■ WORK TASK
Please use the TCF Financial Corporation pricing term sheet to answer these:
1. How many shares does the over-allotment option cover?
2. On what date do dividend payments commence?
3. Under Rule 15c6-1 of the Exchange Act, in how many business days must secondary market trades settle unless the parties expressly agree otherwise?
----- SELECTED TEXT -----
Free Writing Prospectus

(to the Preliminary Prospectus dated December 12, 2012)

 

Filed Pursuant to Rule 433

Registration Statement No. 333-181741

Dated: December 12, 2012

 

TCF Financial Corporation

 

4,000,000 Shares of 6.45% Series B Non-Cumulative Perpetual Preferred Stock

 

This pricing term sheet supplements the information set forth under “Description of Series B Preferred Stock” in the preliminary prospectus supplement, subject to completion, dated December 12, 2012 to the prospectus dated May 29, 2012.

 

Issuer:

 

TCF Financial Corporation

 

 

 

Security:

 

6.45% Series B Non-Cumulative Perpetual Preferred Stock (the “Series B Preferred Stock”)

 

 

 

Size:

 

$100,000,000 (4,000,000 shares)

 

 

 

Over-allotment Option:

 

$15,000,000 (600,000 shares)

 

 

 

Term:

 

Perpetual

 

 

 

Expected Ratings*:

 

BB (S&P) / B+ (Fitch)

 

 

 

Liquidation Preference:

 

$25 per share

 

 

 

Dividend Rate (Non-Cumulative):

 

At a rate per annum equal to 6.45% from the date of issuance

 

 

 

Dividend Payment Dates:

 

1st day of March, June, September and December of each year, commencing on March 1, 2013

 

 

 

Optional Redemption:

 

The Series B Preferred Stock may be redeemed at TCF Financial Corporation’s option (i) in whole or in part, from time to time, on or after December 19, 2017 or (ii) in whole, but not in part, prior to December 19, 2017 within 90 days of a “regulatory capital treatment event,” as described in the prospectus supplement, in each case at a redemption price equal to $25 per share, plus any declared and unpaid dividends for prior dividend periods and accrued but unpaid and undeclared dividends for the then-current dividend period to the redemption date. Holders of Series B Preferred Stock will not have the right to require the redemption or repurchase of the Series B Preferred Stock.

 

 

 

Trade Date:

 

December 12, 2012

 

 

 

Settlement Date:

 

December 19, 2012 (T + 5)

 

 

 

 

 

We expect that delivery of the shares of Series B Preferred Stock will be made against payment therefor on or about the closing date specified on the cover page of the prospectus supplement, which will be the fifth business day following the date of the pricing of the shares of Series B Preferred Stock. Under Rule 15c6-1 of the Exchange Act, trades in the secondary market are required to settle

 



 

 

 

in three business days, unless the parties to any such trade expressly agree otherwise. Accordingly, purchasers who wish to trade shares of Series B Preferred Stock on the date hereof or on the following business day will be required, by virtue of the fact that the shares of Series B Preferred Stock initially will settle in T+5 to specify an alternative settlement cycle at the time of any such trade to prevent a failed settlement. Purchasers of shares of Series B Preferred Stock who wish to trade shares of Series B Preferred Stock prior to their delivery hereunder should consult their own advisor.
----- INPUT DATA -----
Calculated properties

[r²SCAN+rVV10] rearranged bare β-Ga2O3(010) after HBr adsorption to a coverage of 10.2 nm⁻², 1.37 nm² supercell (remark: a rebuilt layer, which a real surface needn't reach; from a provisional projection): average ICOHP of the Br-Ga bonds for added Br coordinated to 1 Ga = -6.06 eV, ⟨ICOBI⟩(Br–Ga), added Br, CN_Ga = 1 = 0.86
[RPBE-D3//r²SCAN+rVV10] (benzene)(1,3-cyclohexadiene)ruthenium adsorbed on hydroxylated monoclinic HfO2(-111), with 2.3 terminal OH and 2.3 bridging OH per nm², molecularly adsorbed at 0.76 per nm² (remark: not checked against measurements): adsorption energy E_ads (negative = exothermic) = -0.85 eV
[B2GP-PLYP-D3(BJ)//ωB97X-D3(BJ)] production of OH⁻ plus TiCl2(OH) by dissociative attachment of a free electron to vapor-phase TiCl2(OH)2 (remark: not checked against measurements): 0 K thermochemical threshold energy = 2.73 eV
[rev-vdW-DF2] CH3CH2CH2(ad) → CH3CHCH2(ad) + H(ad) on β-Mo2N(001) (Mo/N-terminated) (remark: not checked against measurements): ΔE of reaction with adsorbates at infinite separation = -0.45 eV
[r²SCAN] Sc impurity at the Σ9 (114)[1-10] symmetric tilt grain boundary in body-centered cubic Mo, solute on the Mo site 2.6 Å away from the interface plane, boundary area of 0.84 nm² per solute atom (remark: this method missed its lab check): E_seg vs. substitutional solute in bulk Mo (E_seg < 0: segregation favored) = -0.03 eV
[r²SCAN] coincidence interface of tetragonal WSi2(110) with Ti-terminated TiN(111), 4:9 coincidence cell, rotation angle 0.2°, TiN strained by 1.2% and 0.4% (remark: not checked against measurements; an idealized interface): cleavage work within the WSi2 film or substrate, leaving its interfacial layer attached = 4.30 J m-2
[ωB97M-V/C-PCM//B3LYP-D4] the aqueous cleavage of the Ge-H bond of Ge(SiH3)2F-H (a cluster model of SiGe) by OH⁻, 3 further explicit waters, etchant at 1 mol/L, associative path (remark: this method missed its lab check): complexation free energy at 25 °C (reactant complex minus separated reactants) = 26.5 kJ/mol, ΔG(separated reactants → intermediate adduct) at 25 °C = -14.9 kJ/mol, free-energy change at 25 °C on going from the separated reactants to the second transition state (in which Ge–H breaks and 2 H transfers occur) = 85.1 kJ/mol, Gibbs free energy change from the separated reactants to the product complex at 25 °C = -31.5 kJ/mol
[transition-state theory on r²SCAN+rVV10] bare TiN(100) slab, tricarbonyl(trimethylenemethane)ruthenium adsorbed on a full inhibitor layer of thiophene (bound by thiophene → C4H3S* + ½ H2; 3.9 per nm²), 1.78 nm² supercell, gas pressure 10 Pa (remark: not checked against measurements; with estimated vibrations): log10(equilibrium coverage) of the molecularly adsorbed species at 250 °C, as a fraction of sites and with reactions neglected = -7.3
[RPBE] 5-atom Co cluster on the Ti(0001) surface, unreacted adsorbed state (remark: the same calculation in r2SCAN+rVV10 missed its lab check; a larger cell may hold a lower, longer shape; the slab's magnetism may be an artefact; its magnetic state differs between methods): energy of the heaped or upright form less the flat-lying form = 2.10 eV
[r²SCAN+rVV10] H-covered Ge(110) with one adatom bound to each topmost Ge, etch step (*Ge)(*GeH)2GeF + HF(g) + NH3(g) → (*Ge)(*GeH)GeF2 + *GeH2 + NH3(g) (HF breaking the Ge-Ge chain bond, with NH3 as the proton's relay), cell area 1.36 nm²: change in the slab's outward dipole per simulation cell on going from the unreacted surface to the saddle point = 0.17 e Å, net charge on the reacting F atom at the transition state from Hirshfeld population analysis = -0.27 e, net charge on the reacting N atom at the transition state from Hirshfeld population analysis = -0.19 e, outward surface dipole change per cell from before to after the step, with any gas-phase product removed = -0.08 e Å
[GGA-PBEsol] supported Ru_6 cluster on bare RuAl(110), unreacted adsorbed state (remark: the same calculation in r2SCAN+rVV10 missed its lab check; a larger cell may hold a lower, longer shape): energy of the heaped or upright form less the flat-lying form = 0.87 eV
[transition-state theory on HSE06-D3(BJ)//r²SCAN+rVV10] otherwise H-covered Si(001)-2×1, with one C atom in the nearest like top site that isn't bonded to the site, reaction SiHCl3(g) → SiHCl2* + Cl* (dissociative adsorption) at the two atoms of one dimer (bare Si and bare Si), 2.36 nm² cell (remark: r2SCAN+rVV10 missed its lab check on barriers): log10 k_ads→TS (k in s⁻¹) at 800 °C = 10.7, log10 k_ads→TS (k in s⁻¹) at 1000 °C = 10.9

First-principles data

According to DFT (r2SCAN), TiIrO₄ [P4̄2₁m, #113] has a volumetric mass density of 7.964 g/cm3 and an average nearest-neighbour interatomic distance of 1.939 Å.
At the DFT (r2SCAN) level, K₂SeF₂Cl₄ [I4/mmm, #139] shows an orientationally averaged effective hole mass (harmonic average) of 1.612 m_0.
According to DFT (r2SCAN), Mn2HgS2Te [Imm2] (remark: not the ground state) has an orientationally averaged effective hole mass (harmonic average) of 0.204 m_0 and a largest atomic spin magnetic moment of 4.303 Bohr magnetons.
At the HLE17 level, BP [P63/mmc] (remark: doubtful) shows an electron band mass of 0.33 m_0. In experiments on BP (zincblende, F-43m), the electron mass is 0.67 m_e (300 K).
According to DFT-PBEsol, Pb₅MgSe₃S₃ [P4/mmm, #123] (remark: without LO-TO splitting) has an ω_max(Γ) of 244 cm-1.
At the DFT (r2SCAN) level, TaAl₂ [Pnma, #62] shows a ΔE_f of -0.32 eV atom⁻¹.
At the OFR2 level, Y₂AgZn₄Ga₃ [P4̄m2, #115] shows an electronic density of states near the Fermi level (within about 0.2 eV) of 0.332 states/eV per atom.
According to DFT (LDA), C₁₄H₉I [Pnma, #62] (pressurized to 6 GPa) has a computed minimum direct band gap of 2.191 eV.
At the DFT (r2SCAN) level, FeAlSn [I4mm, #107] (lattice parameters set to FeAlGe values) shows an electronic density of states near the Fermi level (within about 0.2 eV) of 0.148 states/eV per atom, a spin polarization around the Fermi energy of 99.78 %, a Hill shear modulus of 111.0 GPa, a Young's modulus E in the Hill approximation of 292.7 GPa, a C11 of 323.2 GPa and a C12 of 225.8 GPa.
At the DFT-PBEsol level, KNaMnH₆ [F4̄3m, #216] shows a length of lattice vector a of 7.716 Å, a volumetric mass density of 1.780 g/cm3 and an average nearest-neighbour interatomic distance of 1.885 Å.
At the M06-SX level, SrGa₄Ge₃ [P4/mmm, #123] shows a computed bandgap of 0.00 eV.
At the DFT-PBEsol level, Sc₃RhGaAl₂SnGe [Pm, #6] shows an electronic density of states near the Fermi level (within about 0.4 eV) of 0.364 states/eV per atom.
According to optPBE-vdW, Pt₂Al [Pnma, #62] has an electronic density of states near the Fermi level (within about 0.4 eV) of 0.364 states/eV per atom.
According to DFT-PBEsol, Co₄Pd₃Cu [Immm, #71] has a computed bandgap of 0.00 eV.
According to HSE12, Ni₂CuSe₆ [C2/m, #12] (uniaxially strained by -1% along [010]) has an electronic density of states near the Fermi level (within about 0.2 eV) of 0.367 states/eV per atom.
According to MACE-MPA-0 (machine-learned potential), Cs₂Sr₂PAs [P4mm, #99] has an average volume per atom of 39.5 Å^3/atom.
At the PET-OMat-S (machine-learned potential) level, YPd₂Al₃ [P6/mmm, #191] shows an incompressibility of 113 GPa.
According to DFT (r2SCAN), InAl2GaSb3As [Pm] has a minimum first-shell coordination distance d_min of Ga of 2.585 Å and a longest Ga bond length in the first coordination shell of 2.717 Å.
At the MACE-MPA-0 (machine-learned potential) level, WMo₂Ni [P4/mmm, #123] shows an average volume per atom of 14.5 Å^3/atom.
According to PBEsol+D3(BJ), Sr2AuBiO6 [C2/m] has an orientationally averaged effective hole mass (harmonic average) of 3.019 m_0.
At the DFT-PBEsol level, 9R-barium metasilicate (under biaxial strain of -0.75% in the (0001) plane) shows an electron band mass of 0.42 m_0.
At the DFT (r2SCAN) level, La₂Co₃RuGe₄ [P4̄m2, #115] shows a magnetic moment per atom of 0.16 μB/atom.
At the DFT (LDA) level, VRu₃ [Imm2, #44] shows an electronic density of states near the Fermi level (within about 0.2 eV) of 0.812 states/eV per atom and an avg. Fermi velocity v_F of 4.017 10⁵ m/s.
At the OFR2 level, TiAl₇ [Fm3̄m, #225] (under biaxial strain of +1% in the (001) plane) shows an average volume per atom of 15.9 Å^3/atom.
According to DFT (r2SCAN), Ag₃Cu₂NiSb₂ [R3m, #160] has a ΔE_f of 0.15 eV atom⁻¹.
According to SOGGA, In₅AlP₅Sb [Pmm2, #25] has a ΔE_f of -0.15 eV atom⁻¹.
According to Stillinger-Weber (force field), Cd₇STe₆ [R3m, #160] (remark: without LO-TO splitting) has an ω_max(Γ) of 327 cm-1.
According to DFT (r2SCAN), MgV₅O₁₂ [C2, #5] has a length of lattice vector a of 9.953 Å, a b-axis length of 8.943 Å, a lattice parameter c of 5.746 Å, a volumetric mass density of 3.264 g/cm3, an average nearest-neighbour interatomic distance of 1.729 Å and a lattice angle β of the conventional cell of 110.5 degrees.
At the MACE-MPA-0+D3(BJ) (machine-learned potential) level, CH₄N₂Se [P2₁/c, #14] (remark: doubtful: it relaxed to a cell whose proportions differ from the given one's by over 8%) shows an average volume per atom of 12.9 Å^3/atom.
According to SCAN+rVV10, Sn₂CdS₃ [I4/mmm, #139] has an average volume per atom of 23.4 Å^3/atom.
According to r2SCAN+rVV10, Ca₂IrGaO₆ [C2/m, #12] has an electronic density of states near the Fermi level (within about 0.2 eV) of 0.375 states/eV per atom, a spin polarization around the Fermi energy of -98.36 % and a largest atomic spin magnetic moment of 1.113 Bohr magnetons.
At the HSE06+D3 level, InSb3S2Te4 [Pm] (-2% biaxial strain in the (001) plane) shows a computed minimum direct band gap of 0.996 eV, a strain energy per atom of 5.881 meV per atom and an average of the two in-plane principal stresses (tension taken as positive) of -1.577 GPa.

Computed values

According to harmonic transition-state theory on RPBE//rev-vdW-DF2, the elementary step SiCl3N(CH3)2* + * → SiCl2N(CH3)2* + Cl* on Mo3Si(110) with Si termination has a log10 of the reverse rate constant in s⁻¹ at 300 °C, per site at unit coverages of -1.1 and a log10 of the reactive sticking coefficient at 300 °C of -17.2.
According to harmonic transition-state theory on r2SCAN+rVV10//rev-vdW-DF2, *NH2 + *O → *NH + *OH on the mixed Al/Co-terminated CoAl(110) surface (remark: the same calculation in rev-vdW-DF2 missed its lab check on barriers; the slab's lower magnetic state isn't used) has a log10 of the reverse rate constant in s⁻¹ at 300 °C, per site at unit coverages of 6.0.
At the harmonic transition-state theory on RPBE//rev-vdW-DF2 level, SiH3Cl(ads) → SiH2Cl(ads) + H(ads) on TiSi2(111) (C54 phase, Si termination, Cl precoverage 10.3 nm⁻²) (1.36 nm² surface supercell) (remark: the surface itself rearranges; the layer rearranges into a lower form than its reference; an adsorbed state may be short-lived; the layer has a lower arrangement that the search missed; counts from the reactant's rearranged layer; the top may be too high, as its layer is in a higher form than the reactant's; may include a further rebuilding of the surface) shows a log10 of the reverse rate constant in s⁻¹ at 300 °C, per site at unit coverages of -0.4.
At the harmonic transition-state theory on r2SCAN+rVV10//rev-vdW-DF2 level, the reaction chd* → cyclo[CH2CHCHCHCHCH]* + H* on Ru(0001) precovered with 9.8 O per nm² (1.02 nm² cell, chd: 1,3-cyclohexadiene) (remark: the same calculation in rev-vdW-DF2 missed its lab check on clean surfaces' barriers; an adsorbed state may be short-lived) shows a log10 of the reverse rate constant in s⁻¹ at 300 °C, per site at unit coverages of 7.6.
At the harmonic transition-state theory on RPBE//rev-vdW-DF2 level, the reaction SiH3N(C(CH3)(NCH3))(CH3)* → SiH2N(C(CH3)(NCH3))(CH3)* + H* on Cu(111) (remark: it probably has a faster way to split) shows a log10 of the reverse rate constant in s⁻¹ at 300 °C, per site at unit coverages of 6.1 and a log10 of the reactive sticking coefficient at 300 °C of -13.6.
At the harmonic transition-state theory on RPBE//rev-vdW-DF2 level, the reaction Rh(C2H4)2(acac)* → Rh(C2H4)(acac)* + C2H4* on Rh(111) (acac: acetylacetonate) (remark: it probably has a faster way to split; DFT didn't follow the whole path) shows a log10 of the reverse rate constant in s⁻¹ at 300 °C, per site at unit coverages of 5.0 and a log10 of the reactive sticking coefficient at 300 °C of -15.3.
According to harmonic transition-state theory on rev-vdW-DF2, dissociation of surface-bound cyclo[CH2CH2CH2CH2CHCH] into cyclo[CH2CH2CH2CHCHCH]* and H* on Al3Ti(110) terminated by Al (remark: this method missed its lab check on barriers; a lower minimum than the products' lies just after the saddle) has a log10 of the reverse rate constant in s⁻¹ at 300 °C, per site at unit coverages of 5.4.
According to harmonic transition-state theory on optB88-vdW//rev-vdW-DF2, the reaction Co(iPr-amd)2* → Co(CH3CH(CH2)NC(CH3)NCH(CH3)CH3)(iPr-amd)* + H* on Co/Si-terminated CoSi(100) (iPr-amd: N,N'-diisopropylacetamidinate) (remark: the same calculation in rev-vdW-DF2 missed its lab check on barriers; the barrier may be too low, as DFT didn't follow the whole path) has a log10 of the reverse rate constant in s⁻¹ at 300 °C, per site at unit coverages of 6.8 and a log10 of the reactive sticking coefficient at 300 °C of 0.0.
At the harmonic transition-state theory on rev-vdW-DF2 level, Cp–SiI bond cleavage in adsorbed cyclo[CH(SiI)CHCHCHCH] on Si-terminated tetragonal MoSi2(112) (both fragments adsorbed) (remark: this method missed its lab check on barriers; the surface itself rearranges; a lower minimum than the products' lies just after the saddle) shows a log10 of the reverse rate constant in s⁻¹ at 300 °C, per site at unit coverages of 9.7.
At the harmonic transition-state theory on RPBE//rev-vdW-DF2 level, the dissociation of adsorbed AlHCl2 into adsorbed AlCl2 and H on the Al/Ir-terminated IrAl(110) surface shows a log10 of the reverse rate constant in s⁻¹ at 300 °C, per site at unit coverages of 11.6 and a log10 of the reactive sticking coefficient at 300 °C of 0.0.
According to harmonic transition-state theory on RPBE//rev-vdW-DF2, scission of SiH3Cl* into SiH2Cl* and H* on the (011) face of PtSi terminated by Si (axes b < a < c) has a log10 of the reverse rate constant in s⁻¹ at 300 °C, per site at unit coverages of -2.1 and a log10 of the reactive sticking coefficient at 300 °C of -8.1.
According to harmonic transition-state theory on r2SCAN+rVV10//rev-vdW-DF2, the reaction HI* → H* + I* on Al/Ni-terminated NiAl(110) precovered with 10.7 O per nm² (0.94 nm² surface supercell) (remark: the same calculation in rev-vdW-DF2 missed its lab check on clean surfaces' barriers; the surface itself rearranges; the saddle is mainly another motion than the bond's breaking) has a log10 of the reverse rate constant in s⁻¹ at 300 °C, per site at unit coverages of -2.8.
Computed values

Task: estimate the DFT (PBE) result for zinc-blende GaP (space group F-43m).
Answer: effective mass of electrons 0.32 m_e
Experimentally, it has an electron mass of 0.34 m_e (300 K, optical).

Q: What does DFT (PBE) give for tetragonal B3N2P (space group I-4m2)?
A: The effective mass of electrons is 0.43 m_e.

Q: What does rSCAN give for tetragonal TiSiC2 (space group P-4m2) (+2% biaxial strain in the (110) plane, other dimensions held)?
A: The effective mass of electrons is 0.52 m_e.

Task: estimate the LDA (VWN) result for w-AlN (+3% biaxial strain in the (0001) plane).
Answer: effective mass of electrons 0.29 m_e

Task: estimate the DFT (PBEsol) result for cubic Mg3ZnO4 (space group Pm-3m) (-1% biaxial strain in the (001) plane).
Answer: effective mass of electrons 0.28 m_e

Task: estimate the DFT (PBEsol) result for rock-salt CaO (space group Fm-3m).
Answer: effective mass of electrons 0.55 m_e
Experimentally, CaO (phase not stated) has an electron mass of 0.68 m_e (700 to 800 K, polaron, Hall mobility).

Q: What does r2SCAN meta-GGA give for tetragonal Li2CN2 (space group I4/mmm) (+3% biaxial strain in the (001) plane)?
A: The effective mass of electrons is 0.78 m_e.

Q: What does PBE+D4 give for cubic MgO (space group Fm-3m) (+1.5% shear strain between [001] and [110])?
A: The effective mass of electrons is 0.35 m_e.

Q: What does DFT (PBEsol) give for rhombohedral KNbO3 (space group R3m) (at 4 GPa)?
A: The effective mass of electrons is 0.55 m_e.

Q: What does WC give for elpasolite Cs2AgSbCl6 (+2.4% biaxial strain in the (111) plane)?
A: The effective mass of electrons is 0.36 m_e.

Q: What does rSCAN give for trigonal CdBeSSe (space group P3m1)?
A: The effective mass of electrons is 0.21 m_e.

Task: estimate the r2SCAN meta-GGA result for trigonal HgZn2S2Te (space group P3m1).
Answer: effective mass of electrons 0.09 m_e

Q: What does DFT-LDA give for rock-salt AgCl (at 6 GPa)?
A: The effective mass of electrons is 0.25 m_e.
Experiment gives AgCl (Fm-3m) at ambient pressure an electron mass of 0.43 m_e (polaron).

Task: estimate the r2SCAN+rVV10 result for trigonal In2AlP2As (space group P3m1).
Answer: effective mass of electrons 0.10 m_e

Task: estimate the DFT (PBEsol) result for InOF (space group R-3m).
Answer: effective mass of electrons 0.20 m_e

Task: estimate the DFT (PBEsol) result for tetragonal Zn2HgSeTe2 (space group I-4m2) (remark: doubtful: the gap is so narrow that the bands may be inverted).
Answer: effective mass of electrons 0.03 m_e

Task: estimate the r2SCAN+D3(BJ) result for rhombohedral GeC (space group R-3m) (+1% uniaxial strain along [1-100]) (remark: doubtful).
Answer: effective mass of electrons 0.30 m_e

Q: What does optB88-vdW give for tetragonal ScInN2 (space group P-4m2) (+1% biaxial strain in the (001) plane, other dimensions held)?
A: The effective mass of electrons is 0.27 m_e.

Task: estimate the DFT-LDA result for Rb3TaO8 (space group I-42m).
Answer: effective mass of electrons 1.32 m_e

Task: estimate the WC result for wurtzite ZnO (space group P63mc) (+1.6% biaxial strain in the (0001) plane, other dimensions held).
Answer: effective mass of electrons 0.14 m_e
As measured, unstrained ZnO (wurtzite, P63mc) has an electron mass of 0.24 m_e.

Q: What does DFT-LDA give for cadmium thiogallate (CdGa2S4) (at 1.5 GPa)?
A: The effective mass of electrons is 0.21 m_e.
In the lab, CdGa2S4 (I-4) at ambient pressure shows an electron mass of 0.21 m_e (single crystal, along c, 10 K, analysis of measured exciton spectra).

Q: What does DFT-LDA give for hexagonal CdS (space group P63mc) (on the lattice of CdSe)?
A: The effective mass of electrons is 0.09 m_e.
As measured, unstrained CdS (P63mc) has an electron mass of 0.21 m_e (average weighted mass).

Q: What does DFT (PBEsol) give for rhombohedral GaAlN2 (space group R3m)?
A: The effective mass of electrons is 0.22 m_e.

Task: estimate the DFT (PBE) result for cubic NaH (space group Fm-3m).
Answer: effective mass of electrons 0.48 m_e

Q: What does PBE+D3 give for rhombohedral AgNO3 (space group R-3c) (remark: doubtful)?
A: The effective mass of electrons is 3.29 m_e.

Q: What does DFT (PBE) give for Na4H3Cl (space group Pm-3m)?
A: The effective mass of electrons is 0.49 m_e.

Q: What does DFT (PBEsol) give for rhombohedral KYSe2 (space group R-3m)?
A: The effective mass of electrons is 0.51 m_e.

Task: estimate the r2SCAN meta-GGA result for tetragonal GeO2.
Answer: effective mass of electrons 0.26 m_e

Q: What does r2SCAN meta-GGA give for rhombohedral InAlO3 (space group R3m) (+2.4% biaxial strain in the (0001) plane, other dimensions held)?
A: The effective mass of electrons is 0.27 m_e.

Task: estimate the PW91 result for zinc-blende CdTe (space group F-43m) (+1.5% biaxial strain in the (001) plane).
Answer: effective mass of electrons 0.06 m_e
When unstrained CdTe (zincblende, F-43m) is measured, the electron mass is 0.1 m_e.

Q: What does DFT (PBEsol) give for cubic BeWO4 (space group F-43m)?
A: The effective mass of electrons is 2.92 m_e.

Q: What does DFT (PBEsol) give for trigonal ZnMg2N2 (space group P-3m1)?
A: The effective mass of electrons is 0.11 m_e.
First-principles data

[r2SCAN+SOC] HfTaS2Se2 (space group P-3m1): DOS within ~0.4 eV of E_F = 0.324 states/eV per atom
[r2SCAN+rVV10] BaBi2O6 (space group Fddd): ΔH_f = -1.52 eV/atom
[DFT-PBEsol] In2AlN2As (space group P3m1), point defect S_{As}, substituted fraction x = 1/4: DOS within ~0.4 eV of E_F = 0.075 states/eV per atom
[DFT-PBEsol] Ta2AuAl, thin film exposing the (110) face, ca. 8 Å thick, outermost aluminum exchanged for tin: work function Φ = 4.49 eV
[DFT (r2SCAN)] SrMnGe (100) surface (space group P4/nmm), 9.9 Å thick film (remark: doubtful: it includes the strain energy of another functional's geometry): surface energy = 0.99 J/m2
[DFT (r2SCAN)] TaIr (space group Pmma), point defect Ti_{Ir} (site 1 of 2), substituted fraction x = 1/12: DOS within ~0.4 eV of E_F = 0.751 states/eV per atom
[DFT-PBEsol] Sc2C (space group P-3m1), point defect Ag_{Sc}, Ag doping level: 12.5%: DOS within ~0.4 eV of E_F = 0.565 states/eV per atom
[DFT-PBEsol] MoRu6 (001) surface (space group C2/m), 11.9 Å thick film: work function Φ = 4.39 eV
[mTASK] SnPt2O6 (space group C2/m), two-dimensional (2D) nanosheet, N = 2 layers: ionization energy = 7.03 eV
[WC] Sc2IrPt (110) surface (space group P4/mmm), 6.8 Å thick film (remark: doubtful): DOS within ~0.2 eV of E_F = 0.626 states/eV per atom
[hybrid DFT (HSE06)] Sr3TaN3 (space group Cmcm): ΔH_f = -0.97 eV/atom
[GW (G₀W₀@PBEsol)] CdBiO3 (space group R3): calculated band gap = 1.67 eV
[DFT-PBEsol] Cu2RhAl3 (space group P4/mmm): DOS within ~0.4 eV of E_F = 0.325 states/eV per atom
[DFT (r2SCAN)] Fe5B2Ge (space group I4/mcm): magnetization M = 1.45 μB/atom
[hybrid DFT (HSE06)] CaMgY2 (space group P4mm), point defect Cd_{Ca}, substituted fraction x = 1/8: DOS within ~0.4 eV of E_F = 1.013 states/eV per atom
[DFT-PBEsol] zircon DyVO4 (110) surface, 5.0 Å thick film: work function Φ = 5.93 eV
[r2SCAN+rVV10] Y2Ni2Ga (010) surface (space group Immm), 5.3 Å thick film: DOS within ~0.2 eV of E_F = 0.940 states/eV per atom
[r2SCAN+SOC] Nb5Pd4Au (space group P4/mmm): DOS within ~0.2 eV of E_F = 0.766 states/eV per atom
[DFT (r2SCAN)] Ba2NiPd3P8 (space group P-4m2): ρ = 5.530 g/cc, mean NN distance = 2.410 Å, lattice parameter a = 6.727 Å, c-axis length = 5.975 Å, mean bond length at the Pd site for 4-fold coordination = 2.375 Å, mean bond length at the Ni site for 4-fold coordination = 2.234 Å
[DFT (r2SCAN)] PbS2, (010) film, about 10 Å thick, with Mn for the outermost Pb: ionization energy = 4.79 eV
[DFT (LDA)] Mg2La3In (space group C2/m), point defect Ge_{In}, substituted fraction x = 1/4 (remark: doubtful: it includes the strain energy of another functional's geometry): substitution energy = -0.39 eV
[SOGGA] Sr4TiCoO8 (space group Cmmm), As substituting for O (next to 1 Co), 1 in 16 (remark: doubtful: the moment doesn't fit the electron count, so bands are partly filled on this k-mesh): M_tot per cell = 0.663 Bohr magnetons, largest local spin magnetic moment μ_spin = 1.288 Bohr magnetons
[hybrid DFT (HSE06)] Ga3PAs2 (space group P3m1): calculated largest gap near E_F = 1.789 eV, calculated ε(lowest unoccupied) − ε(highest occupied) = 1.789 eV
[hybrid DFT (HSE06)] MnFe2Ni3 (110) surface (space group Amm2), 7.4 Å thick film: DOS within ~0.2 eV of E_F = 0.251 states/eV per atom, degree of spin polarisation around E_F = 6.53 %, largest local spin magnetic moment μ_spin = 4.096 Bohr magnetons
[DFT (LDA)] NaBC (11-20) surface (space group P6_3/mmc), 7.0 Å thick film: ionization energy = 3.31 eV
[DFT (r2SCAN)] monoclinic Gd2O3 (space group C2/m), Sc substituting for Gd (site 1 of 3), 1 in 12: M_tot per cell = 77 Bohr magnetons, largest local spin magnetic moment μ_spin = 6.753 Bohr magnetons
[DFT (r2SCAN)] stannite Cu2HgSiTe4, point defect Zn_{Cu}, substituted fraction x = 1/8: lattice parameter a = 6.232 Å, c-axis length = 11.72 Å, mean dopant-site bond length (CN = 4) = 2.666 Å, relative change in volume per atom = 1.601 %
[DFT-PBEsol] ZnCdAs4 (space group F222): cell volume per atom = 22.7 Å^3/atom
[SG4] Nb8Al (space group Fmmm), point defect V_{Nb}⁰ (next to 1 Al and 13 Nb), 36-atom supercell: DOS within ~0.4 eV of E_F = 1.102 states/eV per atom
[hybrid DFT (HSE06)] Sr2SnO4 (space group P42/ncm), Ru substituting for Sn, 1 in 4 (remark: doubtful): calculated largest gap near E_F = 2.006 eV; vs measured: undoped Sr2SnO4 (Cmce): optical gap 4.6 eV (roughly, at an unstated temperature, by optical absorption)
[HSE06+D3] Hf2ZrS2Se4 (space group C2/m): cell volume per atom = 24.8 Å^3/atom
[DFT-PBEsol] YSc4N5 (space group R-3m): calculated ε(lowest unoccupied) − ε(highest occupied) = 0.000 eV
-----
■ RESPONSE
1. 600,000 shares
2. March 1, 2013
3. Three business days